Easily launch a cluster on Amazon EC2 configured with dask.distributed
,
Jupyter Notebooks, and Anaconda.
You also install dask-ec2
using pip:
$ pip install dask-ec2
You can also install dask-ec2
and its dependencies from the
conda-forge repository using
conda:
$ conda install dask-ec2 -c conda-forge
Note: dask-ec2
uses
boto3
to interact with
Amazon EC2. You can configure your AWS credentials using
Environment Variables
or Configuration Files.
The dask-ec2 up
command can be used to create and provision a cluster on Amazon EC2:
$ dask-ec2 up --help
Usage: dask-ec2 up [OPTIONS]
Options:
--keyname TEXT Keyname on EC2 console [required]
--keypair PATH Path to the keypair that matches the keyname
[required]
--name TEXT Tag name on EC2
--tags TEXT Additional EC2 tags. Comma separated K:V
pairs: K1:V1,K2:V2
--region-name TEXT AWS region [default: us-east-1]
--vpc-id TEXT EC2 VPC ID
--subnet-id TEXT EC2 Subnet ID on the VPC
--iaminstance-name TEXT IAM Instance Name
--ami TEXT EC2 AMI [default: ami-d05e75b8]
--username TEXT User to SSH to the AMI [default: ubuntu]
--type TEXT EC2 Instance Type [default: m3.2xlarge]
--count INTEGER Number of nodes [default: 4]

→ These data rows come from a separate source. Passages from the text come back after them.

          2       1.8981     56.3202      1.4797           1.8981     65.2012      1.4797
          3      -9.7284    -21.6813    150.1433          -9.7284    -21.6813    159.1395
          (      87.1138     98.2402      0.9699 ) (      96.0293     98.3618      0.9697 )
   64     1      54.8777      0.6946      8.9104          63.7473      0.6946      8.9104
          2      -1.8981     56.3202      1.4797          -1.8981     65.2012      1.4797
          3       9.7284    -21.6813    150.1433           9.7284    -21.6813    159.1395
          (      87.1138     98.2402      0.9699 ) (      96.0293     98.3618      0.9697 )
   65     1     123.3832    -56.0849     26.8985         132.2528    -56.0849     26.8985
          2     -47.4386    228.3859    -92.7234         -47.4386    237.2668    -92.7234
          3      44.9387    -95.0987    153.2788          44.9387    -95.0987    162.2749
          (     168.3493    223.2602      0.8851 ) (     177.2648    223.2114      0.8859 )
   66     1     123.3832     56.0849    -26.8985         132.2528     56.0849    -26.8985
          2      47.4386    228.3859    -92.7234          47.4386    237.2668    -92.7234
          3     -44.9387    -95.0987    153.2788         -44.9387    -95.0987    162.2749
          (     168.3493    223.2602      0.8851 ) (     177.2648    223.2114      0.8859 )
   67     1     123.3832     56.0849     26.8985         132.2528     56.0849     26.8985
          2      47.4386    228.3859     92.7234          47.4386    237.2668     92.7234
          3      44.9387     95.0987    153.2788          44.9387     95.0987    162.2749
          (     168.3493    223.2602      0.8851 ) (     177.2648    223.2114      0.8859 )
   68     1     123.3832    -56.0849    -26.8985         132.2528    -56.0849    -26.8985
          2     -47.4386    228.3859     92.7234         -47.4386    237.2668     92.7234
          3     -44.9387     95.0987    153.2788         -44.9387     95.0987    162.2749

--security-group TEXT Security Group Name [default: dask-ec2-default]
--security-group-id TEXT Security Group ID (overwrites Security Group
Name)
--volume-type TEXT Root volume type [default: gp2]
--volume-size INTEGER Root volume size (GB) [default: 500]
--file PATH File to save the metadata [default:
cluster.yaml]
--provision / --no-provision Provision salt on the nodes [default: True]
--anaconda / --no-anaconda Bootstrap anaconda [default: True]
--dask / --no-dask Install Dask.Distributed in the cluster
[default: True]
--notebook / --no-notebook Start a Jupyter Notebook in the head node
[default: True]
--nprocs INTEGER Number of processes per worker [default: 1]
--source / --no-source Install Dask/Distributed from git master
[default: False]
-h, --help Show this message and exit.
The minimal required arguments for the dask-ec2 up
command are:
$ dask-ec2 up --keyname my_aws_key --keypair ~/.ssh/my_aws_key.pem
This will create a cluster.yaml
in the directory that it was executed, and
this file is required to use the other commands in the CLI.
Once a cluster is running, the dask-ec2
command can be used to create or destroy
a cluster, ssh into nodes, or other functions:
$ dask-ec2
Usage: dask-ec2 [OPTIONS] COMMAND [ARGS]...
Options:
--version Show the version and exit.
-h, --help Show this message and exit.
Commands:
anaconda Provision anaconda
dask-distributed dask.distributed option
destroy Destroy cluster
notebook Provision the Jupyter notebook
provision Provision salt instances
ssh SSH to one of the node. 0-index
up Launch instances